Notice of Online Archive

  • This page is no longer being updated and remains online for informational and historical purposes only. The information is accurate as of the last page update.

    For questions about page contents, contact the Communications Division.

You can navigate the Xs and Ys, know your cosines from your coefficients, and rattle off theorems like nobody’s business.

But what does it all mean?

Francis Su

Without meaning, says Francis Su, the Benediktsson-Karwa Professor of Mathematics at Harvey Mudd College, math, numbers, and even mathematical aptitude is little more than a pile of rocks.

Su visited Lafayette March 2 to present the Benjamin F. Barge Mathematics Prize Lecture, “Mathematics, Meaning, and a Liberal Arts Education.”

“The most important human pursuits arise from a quest for meaning,” Su told a crowd of students in Kirby Hall of Civil Rights. “And pursuing these meaningful things cultivates in us certain virtues.”

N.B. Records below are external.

Relaxed surfaces of Li3Ir2Al3 (R3m)

Miller indices refer to the conventional cell with roughly a = 4.3 Å, c = 20.9 Å. A slab's termination, or an adsorbate's site, needn't be the most stable one. Unless it was free, the lattice is the bulk crystal's, which may come from another functional.

A (0001) slab with C added as an adsorbate (18 Al, 1 C, 12 Ir and 18 Li atoms), relaxed in RPBE with the first 36 atoms held:
49
Lattice="0 7.423 0 -6.4285 3.7115 0 0 0 27.5771" pbc="T T F"
Li 0 0 5.846
Li -2.143 3.712 5.846
Li -4.286 7.423 5.846
Al -2.143 1.237 6.992
Al -4.286 4.949 6.992
Al 0 4.949 6.992
Ir -4.286 2.474 7.686
Ir 0 2.474 7.686
Ir -2.143 6.186 7.686
Al 0 0 8.571
Al -2.143 3.712 8.571
Al -4.286 7.423 8.571
Li -2.143 1.237 9.517
Li -4.286 4.949 9.517
Li 0 4.949 9.517
Al -4.286 2.474 10.369
Al 0 2.474 10.369
Al -2.143 6.186 10.369
Ir 0 0 11.15
Ir -2.143 3.712 11.15
Ir -4.286 7.423 11.15
Li -2.143 1.237 12.143
Li -4.286 4.949 12.143
Li 0 4.949 12.143
Li -4.286 2.474 12.934
Li 0 2.474 12.934
Li -2.143 6.186 12.934
Al 0 0 13.841
Al -2.143 3.712 13.841
Al -4.286 7.423 13.841
Ir -2.143 1.237 14.806
Ir -4.286 4.949 14.806
Ir 0 4.949 14.806
Al -4.286 2.474 15.587
Al 0 2.474 15.587
Al -2.143 6.186 15.587
Li -2.104 3.662 16.514
Li -4.31 7.481 16.514
Li -0.038 7.401 16.614
Al -4.123 5.043 17.281
Al -0.029 4.798 17.537
Al -2.288 8.711 17.537
Ir -2.111 6.204 18.021
Ir -4.531 2.658 18.16
Ir -6.392 5.882 18.16
C -5.44 4.282 18.709
Li -2.196 3.688 19.225
Li -4.333 7.389 19.225
Li -0.516 7.125 19.778

A (0001) slab with CH3 added as an adsorbate (18 Al, 1 C, 3 H, 12 Ir and 18 Li atoms), relaxed in RPBE with the first 36 atoms held:
52
Lattice="0 7.423 0 -6.4285 3.7115 0 0 0 27.5771" pbc="T T F"
Li 0 0 5.799
Li -2.143 3.712 5.799
Li -4.286 7.423 5.799
Ir -4.286 2.474 7.056
Ir 0 2.474 7.056
Ir -2.143 6.186 7.056
Al -2.143 1.237 7.529
Al -4.286 4.949 7.529
Al 0 4.949 7.529
Li 0 0 8.507
Li -2.143 3.712 8.507
Li -4.286 7.423 8.507
Al -4.286 2.474 9.49
Al 0 2.474 9.49
Al -2.143 6.186 9.49
Ir -2.143 1.237 10.271
Ir -4.286 4.949 10.271
Ir 0 4.949 10.271
Al 0 0 11.236
Al -2.143 3.712 11.236
Al -4.286 7.423 11.236
Li -4.286 2.474 12.143
Li 0 2.474 12.143
Li -2.143 6.186 12.143
Li -2.143 1.237 12.934
Li -4.286 4.949 12.934
Li 0 4.949 12.934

Su’s counter-intuitive talk considered how math fits into a liberal arts education. He quoted Henri Poincare, the French mathematician and physicist, who said, “Science is built up of facts, as a house is with stones. But a collection of facts is no more a science than a heap of stones is a house.”

Math seeks to find truth, beauty, and meaning in the universe, Su says. Each problem is a fold in a larger tapestry, and learning occurs not in the solving of problems, but in the struggle for the answers.

“So the next time you’re struggling … don’t get discouraged. Rejoice!” Su said to a burst of laughter. “That’s actually equipping you to persevere. It’s equipping you to solve problems you haven’t even solved yet.”

The struggle is familiar to Ha My Phan Bui ’17 (Hanoi, Viet Nam), a math and economics major.

“I’m doing a thesis,” Bui said moments after Su’s talk. “It’s a yearlong thing. I really struggled through it. … It’s very rewarding when you find something fun in it. It’s worth the struggle.”

Civil engineering major Emily Rabens ’20 and mechanical engineering major Catherine Neely ’20 said Su made them look at math differently

“I’ve never made the connection from math to joy and beauty and freedom,” Rabens says. “I never connected the dots.”

“Subconsciously, math plays a part in how I do things,” Neely says. “Now I’m analyzing how I use math in what I do.”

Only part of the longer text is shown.